Politics as blood sport, literally

A bust of the 7th President of the United States at the National Portrait Gallery. | Phil Roeder CC

If you think the headlines of 2018 reveal a recent phenomenon of combative American politics, then the study of history may surprise you.

People describe the politics of today as a blood sport.  Opponents plot and strategize.  Opposition research looks for scandalous behavior.  Indeed, one has to have a thick skin to play the game of politics. The game can be brutal.

In the past, however, American politics could literally be a blood sport.

Two hundred years ago, politicians did not settle “matters of honor” with a terse e-mail or a 140-character tweet.  Like today, they often retaliated with aggressive public relations campaigns.

Unlike today, they sometimes met on the field for satisfaction for being publicly insulted, falsely accused or any other slight of personal honor.  Of course, as time went on and more and more states outlawed dueling, the offended might have to travel to a state that still had “more tolerant laws regarding affairs of honor.”

There are instances of fights breaking out in the halls of Congress.  The most famous incident is probably Preston Brooks’ defense of his older and politician cousin, Andrew Butler.  Brooks brutally caned Charles Sumner in 1856.

The flamboyant John Randolph of Roanoke and North Carolina Congressman Willis Alston often disagreed.  Once after a heated Congressional debate, Randolph hit Alston on the head with his cane.  The blow drew blood.  Alston did not retaliate.  Another time, a heated dinner discussion between Alston and Randolph devolved further into hurling insults and throwing objects at each other.
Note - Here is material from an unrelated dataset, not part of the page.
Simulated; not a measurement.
{"formula": "Ga2SiS", "space_group": "I-42d", "property": "point defect", "of": {"defect": "S on Si's site"}, "method": {"name": "r²SCAN supercell at one k-point, searched from several starting structures in PBEsol, corrected for its size, and set against HSE06's band edges", "program": "VASP 6.6.1, with our DFT code for the band edges and the permittivity, and pydefect 0.10.1 for the correction"}, "notes": ["Charges from +2 to 0 were calculated, in a supercell of 48 atoms whose images lie 10.4 Å apart. There, at one mean-value k-point, away from Γ, VASP relaxed eight defect structures with PBEsol, and then, with r²SCAN, the best at each charge that the defect held. A relaxation stops, often at its first step in the second functional, once it is predicted to gain under 4 meV more in the first or 8 meV in the second, and that gain is counted. One that runs out of steps may have up to 50 meV left. The size correction (after Kumagai and Oba) uses a static permittivity of 13.5 to 14.8 by axis.", "Only the nearest neighbours are listed, so longer bonds may be left out.", "The remaining notes are on the crystal's structure and ground state.", "The gap in r²SCAN is typically 20 to 30% too narrow, by our tests."], "caution": "Some of these results are doubtful; see the notes after them.", "values": {"host_band_gap_eV": 2.12, "stable_charges": [2, 0], "further_charges_may_be_stable": true, "transition_levels": [{"charges": "+2/0", "above_valence_band_eV": 1.45, "below_conduction_band_eV": 0.66}], "formation_energy_with_fermi_level_at_valence_band_top_eV": {"+2": -0.98, "0": 1.93}, "formation_energy_with_fermi_level_in_mid_gap_eV": 1.14, "growth_for_these_energies": {"favours_the_defect": "most", "chemical_potentials_from_elements_at_0_K_eV": {"S": -1.55, "Si": 0.0}, "in_equilibrium_with": ["the phases into which the crystal would decompose, in its place", "elemental Ga", "elemental Si", "solid GaS from the Materials Project"]}}, "structure": {"cell": {"a": 5.536, "c": 11.236}, "sites": [["Ga", "8d", 0.2392, 0.25, 0.125], ["Si", "4a", 0, 0, 0], ["S", "4b", 0, 0, 0.5]], "relaxed_in": "r²SCAN", "starting_structure": "a calculated one from the Alexandria database"}, "ground_state": {"method": "r²SCAN", "program": "our DFT code", "energy_above_hull_meV_per_atom": 51, "magnetic_order": "none"}, "notes_on_the_results": {"notes": ["Aligned by the mean electrostatic potential, HSE06's valence-band top lies 0.23 eV below r²SCAN's, and its conduction-band bottom 0.19 eV above r²SCAN's, whose gap is 1.70 eV with the supercell's settings. Unless it is said below, a deep level stays put while those edges move, so its depth changes by that edge's shift.", "The level (+2/0) takes more than one electron at once, but there the charge +1 lies 0.08 eV higher with its electron self-trapped (and its self-interaction taken out), so near that a negative U isn't shown.", "At a charge of +2, it has 4 Ga at 2.48 Å, where Si had 4 Ga at 2.38 Å. At a charge of 0, it has 4 Ga at 2.33 to 2.73 Å, where Si had 4 Ga at 2.38 Å, and lies 0.5 Å off the site.", "These energies put the crystal 51 meV per atom above its competing phases of other formulas, so it is taken as level with them, which narrows the chemical potentials' range or fixes them.", "The following capture's numbers are only for information, and aren't settled, since one of its two states is never stable. At a charge of +1 the defect can capture a hole from the valence-band top, which frees 1.53 eV. The atoms then move, by 3.9 amu^½ Å in mass-weighted distance, and give 0.63 eV to phonons, so the emission peaks at 0.90 eV. Of that relaxation, 0.07 eV is the correction for the cell's size, mostly for the ions' polarisation beyond it. The motion and its forces are only those within the cell. By the forces that set off that motion, the phonons' mean energy is 24 meV, and so the Huang–Rhys factor is 27. That makes the band 0.29 eV wide at half its height in the cold, and 0.44 eV at 300 K. The two states' parabolas cross 0.32 eV up, which is the classical barrier to capture without light. Any error in HSE06's gap passes into these energies. This capture is at the level (+2/+1), 1.53 eV above the valence-band top and 0.59 eV below the conduction-band bottom. That isn't among the levels above, since the state at a charge of +1 misses being stable by 0.08 eV where it comes nearest. In that state the electron traps itself. 38% of its orbital is on one Ga, with 29% in all on three S nearby. The Ga's bond to Si, of 2.36 Å, lengthens by 0.08 Å, and its 3 bonds to S, of 2.40 to 2.47 Å, lengthen by between 0.12 and 0.17 Å. The Ga moves 0.20 Å relative to those neighbours.", "No run was made at a negative charge, since the search stops where PBEsol shows no level of the defect's own for more electrons, so such a state isn't ruled out.", "With the Fermi level at the valence-band top, the formation energy is 0.55 eV at a charge of +1. By these runs that charge is never stable.", "With the Fermi level less than 0.49 eV above the valence-band top its energy is below zero, so it would form until it had pushed the Fermi level back. No growth is in equilibrium with so unstable a crystal. Its own atoms' chemical potentials are on average 0.05 eV higher than those that are used, and one element's may be many times that, which would shift the formation energies, but not the levels."], "on_the_method": {"known_error": "This sort of defect wasn't checked systematically, but donors' levels deeper than 0.1 eV were 0.4 eV from measured ones on average, and anion vacancies' 0.6 eV; formation energies were 0.5 eV off for Schottky and Frenkel pairs, nearly all in halides, and a like calculation of neutral oxygen vacancies was 0.8 eV off."}}, "run_times": {"this_property": ["Our DFT code, r²SCAN single point (8 atoms, 75 k-points): 6 s on 4 vCPUs (AMD EPYC).", "Our DFT code, HSE06 single point with band energies (8 atoms, 75 k-points, bands at 2 k-points): 42 s on 16 vCPUs (AMD EPYC).", "Our DFT code, r²SCAN single point with band energies (8 atoms, 147 k-points, bands at 4 k-points): 6 s on 4 vCPUs (Intel Xeon 6975P-C).", "Our DFT code, r²SCAN DFPT Γ-point phonons, permittivity and Born charges with their ground state (8 atoms, 5×5×5 k-mesh, 9×9×9 k-mesh for the density and further k-points of its own for the field's response): 46 s on 16 vCPUs (AMD EPYC).", "pydefect, finite-size charge corrections, 10 runs: 2 to 3 s each on 4 vCPUs, summing to 25 s.", "Its runs, timed or not, include those on the perfect crystal, and any on an element, but not those behind its hull of competing phases."]}}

Randolph’s oratorical flair and windiness uncommonly resulted in someone being offended.  Henry Clay, ironically known as “The Great Compromiser,” once challenged Randolph to a duel.  The two met on a field, twenty paces apart, and fired two rounds.  Randolph’s gun malfunctioned. His first shot was errant.  Clay’s first shot tore through Randolph’s overcoat.

The seconds were surprised when Clay demanded another round – an unwise continuation, but acceptable according to the rules.  Clay missed again.  Randolph deliberately fired his second round into the air.  Embarrassed, Clay extended his hand to Randolph.  The Virginian remarked: “You owe me a coat, Mr. Clay.”  The Kentuckian replied: “I am glad the debt is no greater.”
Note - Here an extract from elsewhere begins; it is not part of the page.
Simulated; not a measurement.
{"formula": "BaTi10S16", "space_group": "P-1", "property": "orbital make-up of the electronic states", "method": {"name": "r²SCAN, with Löwdin's projections of the states", "program": "our DFT code", "known_error": "In our tests on 61 crystals, our DFT code and VASP agreed within 0.05 eV on a centre and 1 point on a share nine times in ten, but another choice of orbitals often changes a share by 10 to 60% of itself, and typically moves a centre by 0.1 eV, or by 0.3 for an early metal's d and 0.7 for a metal's p."}, "notes": ["Our DFT code projects the states on free atoms' orbitals, made orthogonal by Löwdin's method, and our own script averages over energy, so counts and shares are approximate.", "A shell's centre is the mean energy of the middle 80% of its filled states, over all its element's atoms, and its marks are the means around their 10% and 90% points. Its count includes its share of the bonds, so a formally empty shell has one too.", "Energies are from the Fermi level, and states are counted down to −17 eV. A shell may have gaps between its marks, so its centre is a mean and needn't be a level. Weight in a distant band can pull a mark far out, and the centre too.", "Densities of states are of both spins, and are converged to about 5%, except beside narrow peaks and in dips. Those at the Fermi level are averaged over about 0.1 eV, so beside a steep edge they take in its tail.", "The rest of the states lies in shells that aren't named, such as most elements' outer s, or in no orbital, as between the atoms. Most metals' empty p shells aren't projected on, so their neighbours' counts and shares take in part of that weight.", "The empty d shell of Ba is projected on for the shares, and not for the counts.", "The d shell of Ba is wide enough to take in part of the neighbours' states, so its weight at the Fermi level can be too high.", "These states are calculated without spin–orbit coupling, which would split Ba 5p.", "The remaining notes are on the crystal's structure and ground state.", "Without a U, r²SCAN can turn an insulating sulfide or selenide with moments into a metal, as r²SCAN did GaV₄S₈ in our tests, though most such metals had no gap in HSE06 either.", "r²SCAN can give a metal moments that are too large, or that the real one lacks, and can choose the wrong order."], "caution": "The crystal's structure or ground state is in some doubt; see the notes after the results.", "structure": {"cell": {"a": 6.866, "b": 9.052, "c": 9.523, "alpha": 99.36, "beta": 111.12, "gamma": 100.95}, "sites": [["Ba", "1a", 0, 0, 0], ["Ti", "1b", 0, 0, 0.5], ["Ti", "1f", 0.5, 0, 0.5], ["Ti", "2i", 0.0291, 0.4155, 0.851], ["Ti", "2i", 0.1724, 0.6727, 0.5089], ["Ti", "2i", 0.3264, 0.3255, 0.4913], ["Ti", "2i", 0.4714, 0.588, 0.1491], ["S", "2i", 0.0431, 0.8248, 0.674], ["S", "2i", 0.1299, 0.8477, 0.336], ["S", "2i", 0.1705, 0.6778, 0.0032], ["S", "2i", 0.205, 0.4831, 0.6683], ["S", "2i", 0.2954, 0.517, 0.3319], ["S", "2i", 0.329, 0.3244, 0.9976], ["S", "2i", 0.3694, 0.152, 0.6629], ["S", "2i", 0.4567, 0.1753, 0.3263]], "relaxed_in": "r²SCAN", "starting_structure": "a guess, made by putting other elements into another crystal's structure, and relaxing or resizing it with learned potentials"}, "values": {"filled_shells": {"Ba 5p": {"electrons_per_atom": 6.0, "centre_eV": -14.15, "lower_mark_eV": -14.5, "upper_mark_eV": -13.3}, "Ti 3d": {"electrons_per_atom": 2.8, "centre_eV": -3.09, "lower_mark_eV": null, "upper_mark_eV": -0.2}, "S 3p": {"electrons_per_atom": 4.7, "centre_eV": -4.11, "lower_mark_eV": -5.9, "upper_mark_eV": -2.5}}, "states_at_the_fermi_level_per_eV_per_atom": 0.38, "mean_states_per_eV_per_atom_in_ranges_from_the_fermi_level": {"−1.5 to 0 eV": 0.26, "−0.3 to 0 eV": 0.56, "0 to 0.3 eV": 0.47, "0 to 1.5 eV": 0.86}, "shares_at_the_fermi_level_percent": {"Ti 3d": 85, "S 3p": 10, "Ba 5d": 1, "the rest": 4}, "states_at_the_fermi_level_per_eV_per_atom_of_its_element": {"Ba 5d": 0.056, "Ti 3d": 0.86, "S 3p": 0.065}}, "ground_state": {"method": "r²SCAN", "program": "our DFT code", "energy_above_hull_meV_per_atom": 0, "magnetic_order": "antiferromagnetic", "kind_of_order_is_decided_in_this_method": false}, "notes_on_the_results": {"notes": ["Part of Ti 3d lies far down, among the s bands, which pull its lower mark down to −8.1 eV, so that isn't given as a value.", "Within 1.5 eV of the Fermi level the density of states, per eV and atom and averaged over about 0.1 eV, is highest (1.19) at +1.35 eV. Unaveraged, it is under 0.002, as in a gap or a very light band, from about −1.23 to −1.03 eV.", "The remaining notes are on the crystal's structure and ground state.", "The magnetic order is undecided, since the lowest states are too close to rank with confidence."]}, "run_times": {"this_property": ["Our DFT code, r²SCAN single point with density of states, 2 runs (54 atoms, 72 k-points, 300-point k-mesh for the density of states, spin-polarised): 28 to 35 min each on 16 vCPUs.", "Of these, the runs added for the analysis of the shells (methods run: r²SCAN) used 7.6 vCPU-hours.", "Of these, the runs added for the analysis of the Fermi level (methods run: r²SCAN) used 9.4 vCPU-hours.", "A calculation may also rest on runs that weren't added for it."]}}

Before he became the seventh president of the United States, Andrew Jackson never shied away from a duel.  He was easily insulted.  He was also quick to defend others’ honor.

In one instance, Jackson challenged the governor of Tennessee, John Sevier.  The older statesman did not wish to duel the younger Jackson.  The governor thought a duel might launch an ambitious Jackson’s political career.  Yet the challenge had been given.  The “Affair of Honor” ended with both men cursing at each other and calling each other a “coward and a poltroon.”  Another duel ended with the death of Charles Dickinson.  Dickinson’s round had gone through Jackson’s coat.  Jackson’s round mortally wounded his opponent.

One of Jackson’s earliest duels was with the first Attorney General of North Carolina, Waightstill Avery.  At the time, both men practiced law in the state.  On numerous occasions, Avery criticized the younger lawyer’s arguments.  His criticism typically referenced Francis Bacon’s writings.  For effect when making a point, stories say, Avery would pull out a copy of Bacon’s reports from his bags.  As a prank one day, Jackson placed a “side of bacon” in the bag.

This incident embarrassed a refined Avery.  He chided Jackson.  The young attorney then challenged Avery to a duel. After both men fired a round (Avery shot into the air), they shook hands. With a storybook ending, they “were friendly ever after.”

When I hear people talk about American politics being a blood sport, I remember that at one time, well, it could literally be one.